The biggest threat of all, says BZW, would be from a collapse in the price at which electricity is traded in the pool. If it fell from 2.4p a kilowatt hour to 2p, pounds 750m would disappear from the valuation.
The risks are not all one way. If the electricity price rose to 2.7p there would be an pounds 850m boost to the value of British Energy, and there would be a bonus of pounds 700m if there were a five-year extension of the life of the AGRs.
Conventional though they are, the scale of the risks is likely to make British Energy hard to sell at a premium price, even assuming the Government agrees the big debt write-offs the company has demanded.
The company has yet to spell out its real objectives, other than managing the decline of an industry, now it has abandoned plans to build another nuclear station. And the lure for investors of efficiency gains is modest compared with earlier privatisations, because so much has been done to improve the company over the last five years.

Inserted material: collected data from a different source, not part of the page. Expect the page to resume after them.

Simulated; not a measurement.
{"formula": "BiCdS2Cl", "space_group": "Pnma", "property": "lattice thermal conductivity", "of": {"temperature_K": 300}, "method": {"name": "the phonons' Boltzmann equation with three-phonon, four-phonon and isotope scattering, and wave-like tunnelling between branches, on forces from r²SCAN", "program": "The DFT code, phono3py 4.13 and FourPhonon 1.3, with our own scripts for the force constants", "known_error": "In our test of r²SCAN near 300 K on 7 crystals with such strongly damped phonons, it was typically a factor of 1.4 from the measured value, and mostly too low."}, "notes": ["The conductivity is a mean over directions, for the perfect lattice as it is at 0 K, whether or not that survives to this temperature.", "The force constants were fitted to the forces in 70 randomly displaced supercells, with Born charges found by perturbation theory with r²SCAN.", "The strongest bonds set the cubic forces' share, which says little of a loosely held atom.", "The carriers' medians are weighted by the heat that each mode carries, and that of the free path needn't be the product of the other two. These medians follow whichever modes still carry the heat, so more scattering can raise them.", "Branches are counted from the lowest at each wavevector.", "The phonons' mesh has 325 wavevectors, and a listed mode's share of the heat is that of all its equivalent wavevectors together. The modes nearest Γ also stand for the longer waves that the mesh misses, so their shares, and those of the lowest frequencies, depend on the mesh.", "Tunnelling between branches is in the conductivity, and is left out of the shares of the heat and of the medians.", "Wavevectors q are in the reciprocal axes of the conventional cell.", "The vibrations are calculated without spin–orbit coupling, which can shift them with such heavy atoms.", "The remaining notes are on the crystal's structure and ground state.", "Without spin–orbit coupling, the gap in r²SCAN of a compound of Pb, Bi or Po can be far wider than the real one, as it is in PbTe and Bi₂Te₃.", "With spin–orbit coupling a gap in r²SCAN is usually too narrow, so it needn't be nearer the real one than the gap without."], "caution": "Some of these results are doubtful; see the notes after them.", "values": {"conductivity_W_per_m_K": 1.1, "conductivity_by_axis_W_per_m_K": {"a": 0.91, "b": 1.6, "c": 0.85}, "isotopically_pure_conductivity_W_per_m_K": 1.1, "conductivity_in_100_nm_grains_W_per_m_K": 0.92, "conductivity_by_axis_within_one_100_nm_grain_W_per_m_K": {"a": 0.74, "b": 1.4, "c": 0.65}, "frequency_below_which_heat_is_carried_in_100_nm_grains_cm-1": {"50%": 36, "90%": 138}, "percent_of_heat_by_the_lowest_three_branches_in_100_nm_grains": 48, "lattice_thermal_diffusivity_mm2_per_s": 0.7, "isochoric_heat_capacity_MJ_per_m3_K": 1.62, "heat_carriers": {"median_free_path_nm": 16, "median_speed_km_per_s": 1.5, "median_lifetime_ps": 11, "percent_of_heat_capacity_that_carries_half_the_heat": 0.86}, "frequency_below_which_heat_is_carried_cm-1": {"50%": 30, "90%": 112}, "percent_of_heat_by_frequency_cm-1": {"0 to 20": 26, "20 to 40": 40, "40 to 60": 12, "60 to 80": 8, "80 to 100": 3, "100 to 120": 2, "120 to 140": 2, "140 to 160": 1, "160 to 180": 2, "over 180": 5}, "percent_of_heat_by_branch": {"1": 24, "2": 16, "3": 18, "4": 6, "5": 2, "6": 2, "7 to 60": 32}, "modes_that_carry_the_most_heat": [{"branch": 3, "at": "q = (0, 1/13, 0)", "equivalent_wavevectors": 2, "frequency_cm-1": 24, "speed_km_per_s": 3.5, "lifetime_ps": 23, "percent_of_heat": 3.2}, {"branch": 3, "at": "q = (0, 0, 1/5)", "equivalent_wavevectors": 2, "frequency_cm-1": 16, "speed_km_per_s": 2.9, "lifetime_ps": 43, "percent_of_heat": 3.1}, {"branch": 1, "at": "q = (0, 1/13, 0)", "equivalent_wavevectors": 2, "frequency_cm-1": 12, "speed_km_per_s": 1.9, "lifetime_ps": 73, "percent_of_heat": 2.9}, {"branch": 1, "at": "q = (0, 0, 1/5)", "equivalent_wavevectors": 2, "frequency_cm-1": 10, "speed_km_per_s": 1.9, "lifetime_ps": 86, "percent_of_heat": 2.7}, {"branch": 2, "at": "q = (0, 1/13, 1/5)", "equivalent_wavevectors": 4, "frequency_cm-1": 15, "speed_km_per_s": 1.8, "lifetime_ps": 42, "percent_of_heat": 2.5}, {"branch": 1, "at": "q = (0, 1/13, 1/5)", "equivalent_wavevectors": 4, "frequency_cm-1": 15, "speed_km_per_s": 1.8, "lifetime_ps": 42, "percent_of_heat": 2.3}, {"branch": 3, "at": "q = (1/5, 1/13, 0)", "equivalent_wavevectors": 4, "frequency_cm-1": 31, "speed_km_per_s": 2.9, "lifetime_ps": 14, "percent_of_heat": 2.2}, {"branch": 2, "at": "q = (1/5, 0, 0)", "equivalent_wavevectors": 2, "frequency_cm-1": 13, "speed_km_per_s": 1.8, "lifetime_ps": 53, "percent_of_heat": 2.1}], "heat_capacity_weighted_anharmonic_linewidth_percent_of_frequency": 5.1, "cubic_forces_at_classical_thermal_displacements_percent_of_harmonic": 19, "four_phonon_percent_of_heat_carrying_phonons_scattering": 11, "tunnelling_percent_of_conductivity": 20}, "structure": {"cell": {"a": 9.566, "b": 3.991, "c": 12.67}, "sites": [["Bi", "4c", 0.1952, 0.25, 0.0278], ["Cd", "4c", 0.4984, 0.25, 0.7624], ["S", "4c", 0.2538, 0.25, 0.6685], ["S", "4c", 0.447, 0.25, 0.3886], ["Cl", "4c", 0.0701, 0.25, 0.3923]], "relaxed_in": "r²SCAN", "starting_structure": "a measured one from the Crystallography Open Database"}, "ground_state": {"method": "r²SCAN", "program": "dft", "energy_above_hull_meV_per_atom": 0, "magnetic_order": "none"}, "notes_on_the_results": {"notes": ["The conductivity would be 11% higher without four-phonon scattering, and 1% lower in the relaxation-time approximation.", "Our own correction for the longest sound waves, which phono3py's mesh samples poorly, gives 11% of the conductivity.", "The grains' walls are taken to scatter every phonon. The conductivity in grains includes 0.23 W/(m K) of tunnelling, which was calculated again with the walls' scattering added to the modes' widths. The values by axis within one grain include tunnelling.", "Tunnelling isn't calculated again for the mean values without four-phonon scattering and with one isotope of each element, but is held at 0.23 W/(m K).", "By the fitted force constants, the lowest optical mode at Γ is 30 cm⁻¹, moving the atoms mostly along b, with 78% of its kinetic energy on Bi and 14% on Cd; and the lowest mode of the waves that double the cell, at q = (1/2, 0, 0), is 23 cm⁻¹, moving the atoms mostly along b, with 67% of its kinetic energy on Bi and 19% on Cd. Under 40 cm⁻¹ the fit can be off by tens of cm⁻¹, and can hide a weak instability. A mode can be low because its atoms are heavy, so these shares needn't show which atom is held most loosely.", "At 300 K its phonons are strongly damped. Heat then also shifts their frequencies, which is left out, and can change the value by a third or more.", "A separate calculation of its harmonic spectrum, by frozen waves, found no imaginary mode at its own wavevectors."]}, "run_times": {"this_property": ["Drawing of randomly displaced supercells: 2 s on 4 vCPUs (AMD EPYC).", "r²SCAN single point, 62 runs: from 9 s (100 atoms, 1 k-point) to 30 s (100 atoms, 4 k-points) on 16 vCPUs, summing to 15 min.", "r²SCAN single point, 12 runs (60 atoms, 2 k-points): 18 to 22 s each on 4 vCPUs (AMD EPYC), summing to 4.0 min.", "r²SCAN DFPT permittivity and Born charges with their ground state (20 atoms, 40 k-points, further k-points of its own for the field's response): 45 s on 16 vCPUs (AMD EPYC).", "phono3py and FourPhonon, phonon Boltzmann transport with three-phonon scattering and randomly sampled four-phonon processes, after a fit of force constants to given forces (20 atoms, 325 three-phonon q-points): 3.2 min on 16 vCPUs (AMD EPYC).", "Together these used 5.2 vCPU-hours."]}}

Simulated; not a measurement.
{"formula": "KIrH2Cl8", "space_group": "P-1", "property": "effective masses", "method": {"name": "r²SCAN+rVV10 without spin–orbit coupling or phonons, as the bare bands' conductivity masses, averaged over each edge's carriers at 300 K", "program": "The DFT code and BoltzTraP2 26.3.1"}, "notes": ["A carrier's mass is the harmonic mean over directions.", "The distance to the next band is the least at one k-point, among the states within 0.1 eV of the edge.", "Spin–orbit coupling on its heavy atoms can change the masses markedly.", "The moments are held in their order, which a real crystal may have lost at 300 K. Another order, even of nearly the same energy, can halve or double a heavy mass.", "Values are capped at 50 mₑ. A heavier mass is only rough, and the interpolation's noise can make it far too light.", "The remaining notes are on the crystal's structure and ground state.", "Without a U, the gap in r²SCAN+rVV10 of a compound with moments on an open d shell can be several times too narrow.", "The magnetic orders were compared without spin–orbit coupling, which is strong on Ir, and can change which is lowest.", "r²SCAN+rVV10 can choose the wrong magnetic order, or give one to a crystal that really has none."], "caution": "Some of these results are doubtful; see the notes after them.", "structure": {"cell": {"a": 5.903, "b": 6.157, "c": 7.777, "alpha": 73.21, "beta": 80.48, "gamma": 82.06}, "sites": [["K", "1a", 0, 0, 0], ["Ir", "1g", 0, 0.5, 0.5], ["H", "2i", 0.3815, 0.1721, 0.2818], ["Cl", "2i", 0.0991, 0.5302, 0.7672], ["Cl", "2i", 0.3242, 0.6608, 0.3454], ["Cl", "2i", 0.202, 0.1401, 0.5523], ["Cl", "2i", 0.4528, 0.2124, 0.1081]], "relaxed_in": "r²SCAN+rVV10", "starting_structure": "a calculated one from the Alexandria database"}, "values": {"electron_mass_mₑ": 6.3, "electron_masses_by_direction_mₑ": {"at 2° from b": 2.3, "at 20° from [10−1]": 40, "at 18° from [101]": "over 50"}, "electron_density_of_states_mass_mₑ": 6.2, "effective_density_of_conduction_states_at_300_K_per_cm3": 3.9e+20, "distance_to_the_next_conduction_band_of_its_spin_eV": 0.05, "hole_mass_mₑ": 7.8, "hole_masses_by_direction_mₑ": {"at 5° from b": 4.1, "at 7° from the normal to the ab plane": 12, "at 4° from the normal to the bc plane": 19}, "hole_density_of_states_mass_mₑ": 7.8, "effective_density_of_valence_states_at_300_K_per_cm3": 5.5e+20, "distance_to_the_next_valence_band_of_its_spin_eV": 0.14}, "ground_state": {"method": "r²SCAN+rVV10", "program": "dft", "energy_above_hull_meV_per_atom": 18, "magnetic_order": "antiferromagnetic"}, "notes_on_the_results": {"notes": ["Electrons: 2.28 mₑ at 2° from b, 40.1 at 20° from [10−1] and 85 at 18° from [101], with a harmonic mean of 6.32. Their density-of-states mass, with all bands and valleys, is 6.18 mₑ. At the edge's own wavevector, the next band of its spin lies 0.15 eV higher. Among the states within 0.1 eV of the edge, that vertical distance falls to about 0.05 eV.", "The gap of these bands, 0.23 eV, is well under HSE06's, 1.16, so their edges may be other states than the real ones, or have other shapes.", "The magnetic cell is twice as large as the crystal's primitive cell. That folds the bands, so the next band can be the same one, brought from another wavevector.", "The remaining notes are on the crystal's structure and ground state.", "The crystal's relaxation moved far from the starting structure.", "The crystal's strongest bonds, judged by their lengths, formed chains before its relaxation, and now form a three-dimensional network.", "By the formula's charges, its Ir has four 5d electrons, and in an octahedron spin–orbit coupling usually leaves such an ion with no moment (J = 0). So the real crystal may well have no moments on Ir, and no order of them. In our tests K₂OsBr₆ and Ba₂YIrO₆ kept their moments even with the coupling, though both are really non-magnetic (Warzanowski et al., doi:10.1103/PhysRevB.108.125120, 2023; and Hammerath et al., arXiv:1707.06027, 2017)."], "on_the_method": {"known_error": "We have no test on magnets or on bands as narrow as its electrons' and holes', whose masses depend strongly on the functional, and whose real carriers often hop as small polarons."}}, "run_times": {"this_property": ["r²SCAN+rVV10 single point with band energies, 5 runs (24 atoms, 192 k-points, spin-polarised): from 56 s (bands at 320 k-points) to 3.5 min (bands at 1 k-point) on 16 vCPUs, summing to 11 min.", "BoltzTraP2, band interpolation and Boltzmann transport (24 atoms, 12 bands, 300 irreducible k-points): 4 s on 4 vCPUs (Intel Xeon).", "Together these used 2.9 vCPU-hours."]}}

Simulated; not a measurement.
{"formula": "AgOF", "space_group": "P-1", "property": "Raman spectrum", "method": {"name": "harmonic modes at Γ, from force constants by displacements in r²SCAN, and Raman tensors by perturbation theory in PBEsol, with Placzek's formula for a powder's areas at 532 nm and 300 K, off resonance", "program": "The DFT code, with our own scripts for the modes, their symmetries and their areas", "known_error": "In our tests on 11 magnets with a gap, ten of them with a U, half of 62 measured Raman lines were met within 1.2%, and nine in ten within 3.8%."}, "notes": ["Strongest means of largest area. Widths aren't calculated, and a narrow line may stand taller.", "At third order the DFT code takes a magnet only in a GGA without a U, whose gap is usually far too narrow, and the response may then be several times too large. So the lines' areas, the permittivity and any longitudinal frequency are unsettled, and nothing that rests on them counts as a value.", "Only a few kinds of bond are examined in naming a mode's motion, so it may also stretch others.", "Scattering by magnons is left out.", "The remaining notes are on the crystal's structure and ground state.", "Where the moments lie on non-metals, the gap in r²SCAN can be far narrower than a hybrid functional's.", "r²SCAN can choose the wrong magnetic order, or give one to a crystal that really has none."], "caution": "Some of these results are doubtful; see the notes after them.", "structure": {"cell": {"a": 3.231, "b": 3.597, "c": 7.81, "alpha": 96.24, "beta": 95.24, "gamma": 88.15}, "sites": [["Ag", "2i", 0.1942, 0.21, 0.3349], ["O", "2i", -0.0603, 0.1385, 0.0457], ["F", "2i", 0.3087, 0.2876, 0.6453]], "relaxed_in": "r²SCAN", "starting_structure": "a calculated one from the Alexandria database"}, "values": {"lines_allowed_by_symmetry": 9, "strongest_line_cm-1": null, "strongest_line_percent_of_area": null, "strongest_line_efficiency_1e-9_per_cm_per_sr": null, "total_efficiency_1e-9_per_cm_per_sr": null, "lines": [{"frequency_cm-1": 31, "symmetry": "Ag", "area_percent_of_strongest": null, "kinetic_energy_and_motion": "Ag 87%"}, {"frequency_cm-1": 42, "symmetry": "Ag", "area_percent_of_strongest": null, "kinetic_energy_and_motion": "Ag 86%"}, {"frequency_cm-1": 75, "symmetry": "Ag", "area_percent_of_strongest": null, "kinetic_energy_and_motion": "Ag 81%, F 19%"}, {"frequency_cm-1": 150, "symmetry": "Ag", "area_percent_of_strongest": null, "kinetic_energy_and_motion": "O 97%; turns O₂ groups"}, {"frequency_cm-1": 187, "symmetry": "Ag", "area_percent_of_strongest": null, "kinetic_energy_and_motion": "F 75%, Ag 16%"}, {"frequency_cm-1": 196, "symmetry": "Ag", "area_percent_of_strongest": null, "kinetic_energy_and_motion": "F 85%"}, {"frequency_cm-1": 264, "symmetry": "Ag", "area_percent_of_strongest": null, "kinetic_energy_and_motion": "F 87%"}, {"frequency_cm-1": 296, "symmetry": "Ag", "area_percent_of_strongest": null, "kinetic_energy_and_motion": "O 90%; turns O₂ groups"}, {"frequency_cm-1": 1410, "symmetry": "Ag", "area_percent_of_strongest": null, "kinetic_energy_and_motion": "O 100%; stretches O–O"}], "optical_modes_by_where_symmetry_allows_them": {"Raman": "9Ag", "infrared": "6Au"}, "mean_electronic_permittivity_in_PBEsol": null}, "ground_state": {"method": "r²SCAN", "program": "dft", "energy_above_hull_meV_per_atom": 48, "magnetic_order": "antiferromagnetic"}, "notes_on_the_results": {"notes": ["Its lines under 50 cm⁻¹ aren't counted among the strongest, in the shares or in the efficiencies. They lie close to the laser's own line, and their areas go nearly as the inverse square of an unsure frequency. As calculated, and in percent of the strongest line above 50 cm⁻¹, those areas are 13 at 31 and 10 at 42 cm⁻¹.", "By the unsettled areas, the line of largest area above 50 cm⁻¹, at 150 cm⁻¹ and of symmetry Ag, has an efficiency of 13395 × 10⁻⁹ per cm and steradian, and 26% of the area of all the lines above 50 cm⁻¹. Together, they have 51705 × 10⁻⁹ per cm and steradian.", "The line at 1410 cm⁻¹ is 99% as strong as the strongest, so a small error could make them change places.", "With a least direct gap of only 0.71 eV in PBEsol, the Raman strengths are rough, and in our test a gap of 1.2 eV gave ZnO the wrong strongest line. They grow fast as a gap narrows, so any error in the gap shows in them, and a laser of 2.33 eV that is near the real gap, or above it, gives other strengths, by resonance.", "In its harmonic spectrum, by frozen waves, a mode at Γ or on the zone's boundary is too soft, beside the calculation's noise, to be sure of its frequency or that it's real.", "The remaining notes are on the crystal's structure and ground state.", "The crystal's relaxation moved far from the starting structure."]}, "run_times": {"this_property": ["r²SCAN finite-difference Γ-point phonons with their ground state, 2 runs (12 atoms, spin-polarised): 4.1 min (126 k-points) and 12 min (550 k-points) on 16 vCPUs (Intel Xeon).", "PBEsol single point (12 atoms, 56 k-points, spin-polarised): 9 s on 4 vCPUs (AMD EPYC).", "PBEsol single point (12 atoms, 224 k-points, spin-polarised): 12 s on 16 vCPUs (Intel Xeon).", "PBEsol DFPT Raman tensors and χ⁽²⁾ with their ground state (12 atoms, 84 k-points, 432-point k-mesh for the field's response in a reduced basis, spin-polarised): 73 min on 16 vCPUs (Intel Xeon).", "PBEsol single point with band energies, 2 runs (12 atoms, 224 k-points, spin-polarised): 13 s (bands at 22 k-points) and 21 s (bands at 341 k-points) on 16 vCPUs (Intel Xeon).", "Together these used 24 vCPU-hours."]}}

In fact, if BZW's financial projections are right, they could make a good case for keeping British Energy in the public sector for the moment, rather than selling it cheaply in a hurry ahead of the election.
British Energy is expected to switch from being a high absorber of funds to generating a total of pounds 2bn of cash over the next five years - money which, if the company were kept in state hands, would count towards the public sector borrowing requirement. This makes a sale price of only pounds 2.6bn seem on the face of it a rather poor deal for the taxpayer.